> **Task objective**
In the passage on American attitudes toward China, what share of Pew's respondents feared China's military?

··· Text segment

Broad polling trends are clear. Over the last five-ten years, American fears have grown markedly. The pollsters seldom ask about fear specifically, but the mix of approval and disapproval tells the story. According to Pew, the proportion of Americans with an unfavorable opinion of China has risen from 39 percent in 2007 to 55 percent more recently. In 2018, Gallop noted that 11 percent of Americans identified China as the “greatest threat to the U.S. economy,” a significant percentage considering the long list of other threats they could have chosen from. More significant is that the figure has risen from 2 percent in 2007. Strangely, the deterioration in American attitudes has begun to reverse, though hardly significantly, during more recent months despite ongoing trade tensions.

The American fear of China is still more evident in survey details. A recent Gallop poll on threats to U.S. interests noted almost 90 percent of Americans listed China’s economic power, and an equal number listed that country’s technological power as causes for concern. Meanwhile, Pew shows a slightly different picture. It found only 29 percent of respondents feared China’s military while 58 percent feared its economy, with 62 percent citing China’s holdings of U.S. debt, 58 percent cyberattacks, and 51 percent citing jobs and trade. A private poll commissioned by the firm Axios revealed that some two-thirds of Americans feared China’s economic strength and nearly as many feared its technological prowess. A recent gathering of prominent Silicon Valley venture capitalists not too long ago at the so-called Churchill Conference gave voice to such fears, predicting, with virtually no dissent, that by 2020 China will overtake the United States in the development of supercomputers and artificial intelligence, especially self-driving vehicles. Responding to all these feelings, Vice President Mike Pence, speaking recently at the Hudson Institute, stressed the need for the United States to contain China.

······
··· Information provided

| Crystal | Symmetry | Functional | ρ [g/cc] | Energy above the convex hull of competing phases [meV atom⁻¹] | Cohesive energy (E_coh) [eV per atom] |
|---|---|---|---|---|---|
| RbGaS2 | C2/c | r2SCAN+rVV10 | 3.28 | 54 | 3.71 |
First-principles data

Ag3SbS2Te2 (C2) by MACE-MPA-0 (machine-learned potential) -> volume 29.1 Å³ per atom
AgInC4N4 (P-43m) by PET-OMAD-S (machine-learned potential) -> volume 25.3 Å³ per atom
LaHBrI (R3m), 1.5 GPa by r2SCAN+D3(BJ) -> volume 26.3 Å³ per atom
HfSe2IBr (C2) by rVV10 -> volume 30.5 Å³ per atom
Hg2I4BrCl (P1) by SCAN+rVV10 -> volume 37.1 Å³ per atom
Cu4AlTa (F-43m) by HSE -> volume 13.4 Å³ per atom
AgMgSc4 (P4/mmm) by MACE-MPA-0 (machine-learned potential) -> volume 23.1 Å³ per atom
CoPd7 (Fm-3m) by EAM (force field) -> volume 14.3 Å³ per atom
PtK2S2 (Immm), +1% (010) biaxial strain by PET-OMat-S (machine-learned potential) -> volume 25.3 Å³ per atom; vs experiment: unstrained PtK2S2 (Immm): volume 23.82 Å³/atom (diffraction)
Ga2BaTe4 (Cccm) by vdW-DF-cx -> volume 34.3 Å³ per atom
Nb2C (P-3m1), +1.6% (10-10) biaxial strain by GGA-PBEsol -> volume 14.0 Å³ per atom
SnAg2Cl6 (R-3) by GGA-PBEsol (remark: doubtful: two programs disagree under PBEsol) -> volume 26.2 Å³ per atom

······

> **Solution for this task**
29 percent